Ethan left the Bay Area to travel the globe as he loved to do. The world was his home, but the Bay Area was his home base. Ethan, the prodigal son, returned in late 2010 to not only do another Make Drag Not War, but attempt to create a veteran house with me and Ryan Lockwood. We called it, the Shell Shock house. We had some laughs, cries, and of course some words between us. But all in all it was a great experience with brothers in struggle until the fake landlord was busted by the real landlord and we had to move out do to complications with that. The fake landlord tried to get us out of the house so the real landlord wouldn’t see us because, we didn’t know, we weren’t supposed to be living there. I refused and the fake landlord called me a “little bitch.” I’ll never forget how quickly Ethan stepped into the living room, with fists clenched, to have my back. That guy was so scared he backed out of the house changing his tune and apologizing. Ethan liked to fight us sometimes, but he wouldn’t let another person dare lay a hand on any of us. He was a big guy, but he would always protect the little guy, the underdog, he was a true warrior and protector. I feel a little less safe in the world with him gone.

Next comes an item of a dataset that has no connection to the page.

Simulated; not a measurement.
{"conductor": "CoSi2 (fluorite)", "space_group": "Fm-3m (225)", "shape": "a free-standing (111) film with both faces ending in Si that, as cut, lies 0.77 Å above the next layer, of Co", "atoms_in_the_bare_cut's_repeat": "Co6Si12", "cover_on_the_upper_face": "N", "nominal_thickness_nm_at_r²SCAN's_lattice": 1.84, "series": ["The (111) films of CoSi2 (fluorite) with both faces ending in Si that, as cut, lies 0.77 Å above the next layer, of Co, with N on the upper face", "Covers on the 1.84 nm (111) film of CoSi2 (fluorite) with both faces ending in Si that, as cut, lies 0.77 Å above the next layer, of Co"], "about": "The ballistic conductance counts the channels that are open along the current, with the atoms at rest. It's the most that this perfect periodic structure could pass, with ideal contacts, and isn't a resistivity: a real line conducts far less once it's longer than a mean free path, and roughness can scatter its surface's states most.", "method": "Plane-wave PAW DFT in VASP, in r²SCAN, PBEsol and RPBE, at 450 eV, with the datasets N, Si and Co, about 13 Å of vacuum and no dipole correction. The structure is r²SCAN's, and in PBEsol and RPBE it's scaled evenly to that method's own bulk volume, without being relaxed again. The self-consistent run, which gives the work function, has a Gaussian smearing of 0.06 eV, and k-points that span 60 Å or more. In its fixed potential we took the bands and their slopes at 290 k-points in r²SCAN. Our own script then continued each level linearly across its cell of that mesh, found the chemical potential at 300 K, and averaged the number of open channels over the electrons' energies. The bulk's values are calculated likewise, along the same direction. The nominal thickness is that of a layer that holds the conductor's atoms at the bulk's mean volume for an atom. The adsorption energy is over the bare film and half of a molecule of N2, at 0 K and with no zero-point energy, so a negative one binds. 1 fΩ m² is 10⁻¹⁵ Ω m², and one quantum is 77.5 µS.", "structure_found_by": "It's a flat cut through the crystal. It keeps r²SCAN's bulk lattice along its plane, in the shortest repeat. PBEsol relaxed all its atoms, both as cut and from a shaken start with no symmetry. The shaken one ended no lower, to within 7 meV, so r²SCAN then relaxed the other. Longer repeats and other packings weren't searched, so it needn't be the lowest form, and a real film might reconstruct or break up. One N atom in each repeat was then set on the upper face at 6 places in turn, and the whole film was shaken and relaxed in PBEsol. Those ended up to 0.00 eV apart, and r²SCAN relaxed the lowest, in any symmetry that it nearly had and that cost it no energy. Other coverages, other orders and starts beneath the face weren't tried. The cover has one atom in each repeat of the bare film, or 8.2 per nm². It's perfectly ordered, so it changes the bands but scatters nothing. Its atoms lie 3.8 Å apart, in rows that are 3.3 Å apart and run at 0° to [10-1] and 90° to [1-21]. r²SCAN's relaxation has 0.1 eV of smearing, and k-points that span 40 Å or more. With those it also tried a start with parallel moments and one with mixed signs. No moment of 0.1 μB stayed that lowers the cell by 3 meV, so the final runs start with no spin.", "tests": "Our sums gave free electrons' exact conductance within 1% in one, two and three dimensions, and that of model bands with a node or a small gap within about 4%. Several metals' bulk conductances are within about 1% of those that a second code, our DFT code, gave by another method, and CoSi's and CuAl2's within 3%. A finer mesh moved the bulks' by under 1%, and the semimetal NbAs's by 3%. In seven films, of Cu, Ru, Mo, NiAl, MoP, CoSi and NbAs, a cutoff of 600 eV, 5 Å more vacuum, denser k-points or a finer mesh for the bands moved r²SCAN's conductance by at most 1.1%, its excess energy by 0.4% and its work function by 0.03 eV (0.7%). Further tests on Cu's films found errors of about 0.03 eV (0.7%) in the work function, from the k-points or from a density that hadn't quite settled. Our sum can also miscount where a k-point falls near a crossing or a small gap: in 37 films of up to eight atoms, a mesh that is three or more times as fine near the Fermi level moved the main method's conductance by a median 0.6%, by over 3% in six and by up to 10%.", "lab_check": "The conductance hasn't been checked against measurements. The work functions missed our check, on 23 clean faces of ten elements, in films of 1.5 nm or more, against Derry, Kern and Worth's recommended values (as arXiv:1902.07811 quotes them). On average r²SCAN's were 0.28 eV (5.9%) off, PBEsol's 0.20 eV (4.2%) and RPBE's 0.41 eV (8.7%), mostly too low, where our mark was 5%. Their changes between faces were 39 to 44% off, against a mark of 35%, though about 89% had the right sign.", "results": {"r²SCAN": {"ballistic_conductance_along": {"[10-1]": {"in_quanta_of_2e2_over_h_per_nm_of_width": 15.5, "per_area_of_the_cross_section_per_fOhm_m2": 0.653, "the_bulk's_per_fOhm_m2": 0.799, "over_the_bulk's": 0.818, "over_the_bare_film's": 0.799, "quanta_with_the_chemical_potential_shifted_by_eV": {"-0.2": 16.5, "-0.1": 15.5, "+0.1": 14.8, "+0.2": 13.7}, "conductivity_over_the_bulk's_if_all_states_had_one_lifetime": 0.618}, "[1-21]": {"in_quanta_of_2e2_over_h_per_nm_of_width": 15.6, "per_area_of_the_cross_section_per_fOhm_m2": 0.659, "the_bulk's_per_fOhm_m2": 0.812, "over_the_bulk's": 0.811, "over_the_bare_film's": 0.81, "quanta_with_the_chemical_potential_shifted_by_eV": {"-0.2": 16.2, "-0.1": 15.5, "+0.1": 15.0, "+0.2": 13.8}, "conductivity_over_the_bulk's_if_all_states_had_one_lifetime": 0.639}}, "density_of_states_at_the_chemical_potential_per_eV_and_atom_of_the_conductor": 0.365, "the_bulk's_density_of_states": 0.32, "mean_of_the_two_faces'_work_functions_eV": 5.15, "adsorption_energy_eV_per_atom": 1.25}, "PBEsol": {"lengths_scaled_by": 0.9999, "ballistic_conductance_along": {"[10-1]": {"in_quanta_of_2e2_over_h_per_nm_of_width": 15.2, "per_area_of_the_cross_section_per_fOhm_m2": 0.641, "the_bulk's_per_fOhm_m2": 0.804, "over_the_bulk's": 0.798, "over_the_bare_film's": 0.79, "quanta_with_the_chemical_potential_shifted_by_eV": {"-0.2": 16.8, "-0.1": 15.5, "+0.1": 14.7, "+0.2": 13.6}, "conductivity_over_the_bulk's_if_all_states_had_one_lifetime": 0.592}, "[1-21]": {"in_quanta_of_2e2_over_h_per_nm_of_width": 15.5, "per_area_of_the_cross_section_per_fOhm_m2": 0.652, "the_bulk's_per_fOhm_m2": 0.819, "over_the_bulk's": 0.796, "over_the_bare_film's": 0.803, "quanta_with_the_chemical_potential_shifted_by_eV": {"-0.2": 16.4, "-0.1": 15.4, "+0.1": 14.7, "+0.2": 13.6}, "conductivity_over_the_bulk's_if_all_states_had_one_lifetime": 0.616}}, "density_of_states_at_the_chemical_potential_per_eV_and_atom_of_the_conductor": 0.387, "the_bulk's_density_of_states": 0.337, "mean_of_the_two_faces'_work_functions_eV": 5.12, "adsorption_energy_eV_per_atom": 0.98}, "RPBE": {"lengths_scaled_by": 1.0134, "ballistic_conductance_along": {"[10-1]": {"in_quanta_of_2e2_over_h_per_nm_of_width": 15.1, "per_area_of_the_cross_section_per_fOhm_m2": 0.626, "the_bulk's_per_fOhm_m2": 0.783, "over_the_bulk's": 0.799, "over_the_bare_film's": 0.786, "quanta_with_the_chemical_potential_shifted_by_eV": {"-0.2": 16.7, "-0.1": 15.3, "+0.1": 14.4, "+0.2": 13.4}, "conductivity_over_the_bulk's_if_all_states_had_one_lifetime": 0.597}, "[1-21]": {"in_quanta_of_2e2_over_h_per_nm_of_width": 15.3, "per_area_of_the_cross_section_per_fOhm_m2": 0.634, "the_bulk's_per_fOhm_m2": 0.798, "over_the_bulk's": 0.795, "over_the_bare_film's": 0.797, "quanta_with_the_chemical_potential_shifted_by_eV": {"-0.2": 16.3, "-0.1": 15.2, "+0.1": 14.5, "+0.2": 13.4}, "conductivity_over_the_bulk's_if_all_states_had_one_lifetime": 0.62}}, "density_of_states_at_the_chemical_potential_per_eV_and_atom_of_the_conductor": 0.4, "the_bulk's_density_of_states": 0.354, "mean_of_the_two_faces'_work_functions_eV": 5.0, "adsorption_energy_eV_per_atom": 1.48}}, "agreement_on_the_conductance_per_area": {"[10-1]": {"range_across_methods_as_percent_of_their_mean": 4, "it_is": "below the bulk's in every method"}, "[1-21]": {"range_across_methods_as_percent_of_their_mean": 4, "it_is": "below the bulk's in every method"}}, "inside_the_film": {"about": "In r²SCAN. The shares of the conductance along [10-1] weigh each state by its projections on the atoms' spheres, which favour d orbitals.", "layers": 18, "spacings_of_the_top_layers_in_the_bulk_and_here_A": [[0.767, 0.979], [0.767, 0.674], [1.534, 1.577]], "the_cover": {"atoms_per_nm2": 8.2, "height_over_the_conductor's_highest_atom_A": 0.42, "bonds_within_1.25_times_its_shortest_A": {"Si": [1.77, 2.09], "Co": [1.91]}, "percent_of_the_conductance": 1.8}, "percent_of_the_conductance_by_layer_from_the_top": [["Si", 1.2], ["Co", 8.6], ["Si", 1.1], ["Si", 1.4], ["Co", 10.6], ["Si", 1.5], ["Si", 1.7], ["Co", 12.3], ["Si", 1.8], ["Si", 1.6], ["Co", 13.4], ["Si", 1.8], ["Si", 2.0], ["Co", 14.1], ["Si", 1.9], ["Si", 2.3], ["Co", 17.6], ["Si", 3.4]]}, "structure_in_r²SCAN": {"repeat_A": [[3.757, 0.0, 0.0], [1.8785, 3.2536, 0.0]], "currents'_directions": {"[10-1]": [1.0, 0.0, 0.0], "[1-21]": [0.0, -1.0, 0.0]}, "atoms_A": [["Si", 1.879, 1.0, 7.701], ["Co", 0.001, -0.084, 8.35], ["Si", 3.758, 2.085, 9.113], ["Si", 0.001, -0.086, 10.638], ["Co", 3.758, 2.083, 11.415], ["Si", 1.88, 0.999, 12.165], ["Si", 3.761, 2.081, 13.719], ["Co", 1.882, 0.996, 14.469], ["Si", 0.005, -0.088, 15.232], ["Si", 1.889, 0.993, 16.768], ["Co", 0.01, -0.093, 17.536], ["Si", 3.769, 2.078, 18.293], ["Si", 0.032, -0.093, 19.83], ["Co", 3.802, 2.074, 20.601], ["Si", 1.908, 1.0, 21.317], ["Si", 3.552, 2.226, 22.894], ["Co", 1.746, 1.145, 23.568], ["Si", -0.383, -0.095, 24.547], ["N", 0.467, 1.393, 24.97]]}, "notes_on_the_results": {"doubts": ["In r²SCAN the cover is unstable to its molecules at this coverage."]}, "run_times": ["r²SCAN relaxation of a bulk crystal, in VASP, 2 runs (3 atoms): 20 to 49 s each on 16 vCPUs (AMD EPYC).", "r²SCAN bands of a bulk crystal, in VASP (3 atoms): 301 s on 32 vCPUs (AMD EPYC).", "PBEsol relaxation of a bulk crystal, in VASP, 2 runs (3 atoms): 12 to 26 s each on 16 vCPUs (AMD EPYC).", "PBEsol bands of a bulk crystal, in VASP (3 atoms): 138 s on 32 vCPUs (AMD EPYC).", "RPBE relaxation of a bulk crystal, in VASP, 2 runs (3 atoms): 9 to 20 s each on 16 vCPUs (AMD EPYC).", "RPBE bands of a bulk crystal, in VASP (3 atoms): 169 s on 32 vCPUs (AMD EPYC).", "PBEsol relaxation of a film, in VASP, 9 runs (18 to 19 atoms): 158 to 2,545 s each on 16 vCPUs (AMD EPYC).", "r²SCAN relaxation of a film, in VASP, 2 runs (18 to 19 atoms): 659 to 5,691 s each on 16 vCPUs (AMD EPYC).", "r²SCAN single point of a film, in VASP, 5 runs (18 to 19 atoms): 279 to 3,127 s each on 16 vCPUs (AMD EPYC, Intel Xeon).", "r²SCAN bands of a film, in VASP, 2 runs (18 to 19 atoms): 741 to 3,292 s each on 16 vCPUs (AMD EPYC).", "r²SCAN single point of a bulk crystal, in VASP (3 atoms): 129 s on 16 vCPUs (AMD EPYC).", "PBEsol bands of a film, in VASP, 2 runs (18 to 19 atoms): 337 to 1,505 s each on 16 vCPUs (AMD EPYC).", "PBEsol single point of a bulk crystal, in VASP (3 atoms): 29 s on 16 vCPUs (AMD EPYC).", "RPBE bands of a film, in VASP, 2 runs (18 to 19 atoms): 440 to 1,499 s each on 16 vCPUs (Intel Xeon).", "RPBE single point of a bulk crystal, in VASP (3 atoms): 45 s on 16 vCPUs (AMD EPYC).", "PBEsol relaxation of a film, in VASP, which ended unfinished, 3 runs (19 atoms): 2,575 to 2,705 s each on 16 vCPUs (AMD EPYC).", "r²SCAN relaxation of a molecule, in VASP, 2 runs (2 atoms): 21 to 35 s each on 16 vCPUs (AMD EPYC).", "r²SCAN single point of a molecule, in VASP (2 atoms): 20 s on 16 vCPUs (AMD EPYC).", "PBEsol single point of a film, in VASP (18 atoms): 159 s on 16 vCPUs (AMD EPYC).", "PBEsol relaxation of a molecule, in VASP, 2 runs (2 atoms): 8 to 25 s each on 16 vCPUs (AMD EPYC, Intel Xeon).", "PBEsol single point of a molecule, in VASP (2 atoms): 11 s on 16 vCPUs (AMD EPYC).", "RPBE single point of a film, in VASP (18 atoms): 190 s on 16 vCPUs (AMD EPYC).", "RPBE relaxation of a molecule, in VASP, 2 runs (2 atoms): 7 to 18 s each on 16 vCPUs (AMD EPYC, Intel Xeon).", "RPBE single point of a molecule, in VASP (2 atoms): 19 s on 16 vCPUs (AMD EPYC)."]}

In fact, the whole world will be missing its favorite traveller and peacemaker. He became a scholar of sorts from all his travels. I’ll always remember all those phone calls I’d receive, he’d be in any corner of the world, and giving me the history and political turmoil that led to the current state of Indo-China for example. Someone once said that he could be completely full of shit and the next minute be so full of humbling knowledge and wisdom. Another thing he was capable of, was a sincere sense of empathy I’ve never seen in anyone else. However you were feeling, he could meet you at your level and make you feel like he was feeling it with you. Ethan had an honest heart and his presence alone was healing. I just wish he could’ve got the same healing for himself that he gave all of us. Maybe we would still be fighting, side by side, for a better world that he envisioned where the brutality of war and trauma of a militarized society would end. Ethan will always be a part of our hearts and souls as we struggle to stop the suffering and casualties produced by all of society’s wars, whether they be abroad or here in our homes. We love you big guy, may you Rest In Paradise.

Words for Ethan

By Siri Margerin of Civ/Sol

When someone dies the tendency is to share all the good stuff and throw up a shiny sanitized version of the person to remember. Kind of like how all veterans are heros, (especially if they are dead.) 

Ethan was a whole, big, mess of person. He was smart and had a huge, loyal heart. He was full of curiosity and mischief and energy. He was also tremendously challenging. Sometimes because he just loved to argue and push any obvious buttons. Sometimes because he was a super sensitive, broken hearted man and he would fight hard if he felt attacked. Feeling attacked, ready to fight was one of Ethan’s default modes. It was tough when he turned on you, no joke. He could be infuriating, aggravating, demanding, he could be oblivious. 

He had a hard time settling down and sticking. He was much more at ease moving on. But he didn’t just leave us in his dust. He wanted us to follow along from afar. it was pretty much understood that he would be back. 

Ethan was also amazingly open to hope, to love, and to the wild and beauty of the world.  This did not stop him from tunneling deep into despair but it felt like he was willing to rise up again. That is what we were counting on, that he would be back to ride the rollercoaster with us again.

So, Ethan, I love you forever, as you were, for the worst and for your amazing best. This is the best of what we do for each other in this community, this is that matters most:  we recognise each other, traumatized, cranky, fly-off-the-handle, dug-in, always questioning, challenging. And oh yes, loyal-as-f and got-your-back. Come as you are. We can fight, we do fight (but we don’t have to.) And forgive, that is real too. 

Rest in peace, rest in power my dear friend. Ethan DeFiant. I wish you didn’t have to go.